Similarly, for the exercise of employee stock options from 50 to 100% in dividends are taxable on a cash basis with no gross-up in dividend tax credit. And any losses that are carried forward from prior years are only 50% allowable, while the gains are 100% taxable for the purposes of AMT.

And then specifically on the credit side, non-refundable credits will be only allowed at 50%. So, for example, the donation tax credit will only be 50% allowable. So a couple of things to think about.

If you feel that you could be in an AMT scenario in 2024, maybe there’s things you can do in 2023 to be able to not face AMT next year.

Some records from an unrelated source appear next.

Relaxed structures: CsHgSb

The amount of Sn in CsHgSb was varied, by putting it in place of one Sb atom in cells of 24 and 12 atoms. In each cell the atoms and the lattice relaxed.

CsHgSb (P63/mmc), relaxed in r2SCAN (VASP):
{"group": "P6_3/mmc", "cell": {"a": 4.897, "c": 11.799}, "sites": [["Cs", "2a", 0, 0, 0], ["Hg", "2d", "1/3", "2/3", 0.75], ["Sb", "2c", "1/3", "2/3", 0.25]]}

CsHgSb (P63/mmc), relaxed in PBEsol (VASP):
{"group": "P6_3/mmc", "cell": {"a": 4.848, "c": 11.598}, "sites": [["Cs", "2a", 0, 0, 0], ["Hg", "2d", "1/3", "2/3", 0.75], ["Sb", "2c", "1/3", "2/3", 0.25]]}

Sn substituting for Sb in CsHgSb (P63/mmc), 12.5% Sn, spin-polarized, relaxed in r2SCAN (VASP):
{"group": "P-6m2", "cell": {"a": 9.84, "c": 11.702}, "sites": [["Cs", "2i", "2/3", "1/3", 0.2479], ["Cs", "6n", 0.1687, 0.3374, 0.2479], ["Hg", "1a", 0, 0, 0], ["Hg", "1d", "1/3", "2/3", 0.5], ["Hg", "3j", 0.5003, 0.0007, 0], ["Hg", "3k", 0.3321, 0.166, 0.5], ["Sb", "1c", "1/3", "2/3", 0], ["Sb", "3j", 0.3328, 0.1664, 0], ["Sb", "3k", 0.5009, 0.0019, 0.5], ["Sn", "1b", 0, 0, 0.5]]}

Sn substituting for Sb in CsHgSb (P63/mmc), 12.5% Sn, spin-polarized, relaxed in PBEsol (VASP):
{"group": "P-6m2", "cell": {"a": 9.704, "c": 11.614}, "sites": [["Cs", "2i", "2/3", "1/3", 0.2528], ["Cs", "6n", 0.1681, 0.3362, 0.2517], ["Hg", "1a", 0, 0, 0], ["Hg", "1d", "1/3", "2/3", 0.5], ["Hg", "3j", 0.5002, 0.0004, 0], ["Hg", "3k", 0.3294, 0.1647, 0.5], ["Sb", "1c", "1/3", "2/3", 0], ["Sb", "3j", 0.3332, 0.1666, 0], ["Sb", "3k", 0.501, 0.0019, 0.5], ["Sn", "1b", 0, 0, 0.5]]}

Sn substituting for Sb in CsHgSb (P63/mmc), 25% Sn, spin-polarized, relaxed in r2SCAN (VASP):
12
Lattice="4.8943 0 0 -2.4472 4.2386 0 0 0 23.7234" pbc="T T T"
Hg 2.447 1.413 2.937
Sb 0 2.826 2.935
Cs 0 0 5.899
Sn 2.447 1.413 8.896
Hg 0 2.826 8.896
Cs 0 0 11.893
Hg 2.447 1.413 14.856
Sb 0 2.826 14.858
Cs 0 0 17.807
Sb 2.447 1.413 20.758
Hg 0 2.826 20.758
Cs 0 0 23.708

Sn substituting for Sb in CsHgSb (P63/mmc), 25% Sn, spin-polarized, relaxed in PBEsol (VASP):
12
Lattice="4.8418 0 0 -2.4209 4.1931 0 0 0 23.3464" pbc="T T T"
Hg 2.421 1.398 2.885
Sb 0 2.795 2.885
Cs 0 0 5.812
Sn 2.421 1.398 8.755
Hg 0 2.795 8.755
Cs 0 0 11.698
Hg 2.421 1.398 14.625
Sb 0 2.795 14.625
Cs 0 0 17.528
Sb 2.421 1.398 20.428
Hg 0 2.795 20.428
Cs 0 0 23.328
Relaxed point defects in Er2Rh3Ga (R-3m)

Each is one defect in a periodic cell, named by the atoms that it adds and removes. Nearby atoms may have rearranged, and its site needn't be the most stable one. Unless it was free, the lattice is the bulk crystal's, which may come from another functional.

One interstitial H atom (Er4Ga2HRh6), relaxed in r2SCAN with the lattice free:
13
Lattice="2.7886 4.8299 0 8.3919 4.8147 0.0508 19.5091 11.2758 -7.7134" pbc="T T T"
Er 25.002 14.541 -7.43
H 21.038 13.609 -6.388
Rh 18.149 12.058 -5.861
Rh 22.393 14.508 -5.821
Rh 23.726 16.816 -5.821
Er 19.543 14.473 -4.354
Ga 16.752 12.864 -3.927
Er 11.132 6.449 -3.505
Rh 6.951 4.042 -2.024
Rh 8.338 6.443 -2.024
Rh 12.536 8.858 -2.011
Er 2.78 1.611 -0.517
Ga 8.36 4.829 -0.066
Relaxed structures: PdPb4

Films of PdPb4 with (110) faces were cut to different thicknesses. Each has the bulk's composition, and bare surfaces. The in-plane lattice was held at the bulk's, and all atoms relaxed.

The (110) surface of PdPb4 (Ccce), 5.9 Å film, relaxed in PBEsol (Quantum ESPRESSO):
10
Lattice="6.5619 0 0 0 6.9525 0 0 0 18.3248" pbc="T T F"
Pb 4.922 3.16 7.219
Pb 1.64 5.724 7.22
Pb 1.641 2.206 8.044
Pb 4.921 6.681 8.044
Pd 3.282 4.444 9.162
Pd 6.561 4.443 9.163
Pb 4.921 2.206 10.281
Pb 1.64 6.681 10.281
Pb 1.641 3.163 11.105
Pb 4.921 5.726 11.106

So for example, if you have the opportunity to realize gains this year instead of next year, if you’re selling a business, selling a property, an income property, you’re selling up a residential piece of real estate that doesn’t qualify for the principal residence exemption. Maybe you want to sell it this year so you don’t have AMT. Exercise employee stock options, those are all opportunities.

And then on the charitable giving side, a couple of changes that could affect you if you’re a high-income earner because the exemption is $173,000, then if you are giving a large amounts to charity, there could be a problem next year, particularly if you’re giving appreciated securities. So starting Jan 1, 2024, only 50% of the donation credit will be allowable. And in addition to that, currently under the ordinary tax system, if you donate appreciated securities to registered charities, there is no capital gains tax. Starting next year, if you donate them in kind to a registered charity, there’s a 30% inclusion rate, and that starts for AMT purposes starting Jan 1, 2024.

So some clients would be very interested in maybe making donations before the end of this year, 2023, so they’re not subject to the AMT implications of a reduced donation credit and a tax inclusion rate of 30% on the appreciated securities.

If you’re not sure what charity to give to, many investors are interested in perhaps considering a donor-advised fund as an alternative to a private foundation, effectively allows you to get your own account as part of a public charity, as a public foundation, and you get to effectively make your donation this year, and then you get your receipt for 2023. You don’t have the AMT issue, and then you can then choose to redirect those funds in future years or decades going forward to any of the 86,000 registered charities in Canada. So a donor-advised fund can be a great solution for charitable giving if you potentially could be subject to the AMT rules that kicking on Jan 1, 2024.

Finally, we have to keep in mind that 2023 is also the first year for a first home savings account to be open. So if you’re a first-time buyer who’s a resident of Canada, at least 18 years of age, opening up an FHSA allows you to save tax-free for the purchase of a first home in Canada. So this is the first year it’s been available, and the room, the FHSA room, it’s $8,000 per year up to $40,000. That room only begins accumulating when you open the account. So our advice is that if you do qualify as a first-time home buyer, which is defined as no home in the current year or the previous four calendar years, then at least open up an account in 2023, that will then allow you to carry forward any unused room up to $8,000 to next year, and so that you can maybe make that contribution in a subsequent year.

It’s important to remember that you don’t have to claim a deduction in the year you make the contribution. So, for example, if you’re in a lower tax bracket, you’re going to be a higher tax bracket later on. Maybe you open up your FHSA in 2023, you put in your 8,000, but you don’t claim that deduction for many years until you’re a higher tax bracket. Keep in mind that, unlike the RRSPs, contributions that you make within first 60 days of 2024 cannot be deducted in 2023. So it’s really, really important to try to get that FHSA contribution in there if you can by December 31, 2023.

And again, if you don’t have the full amount to make the full 8,000, put in what you can, and then that carry-forward room will be available to you starting in 2024.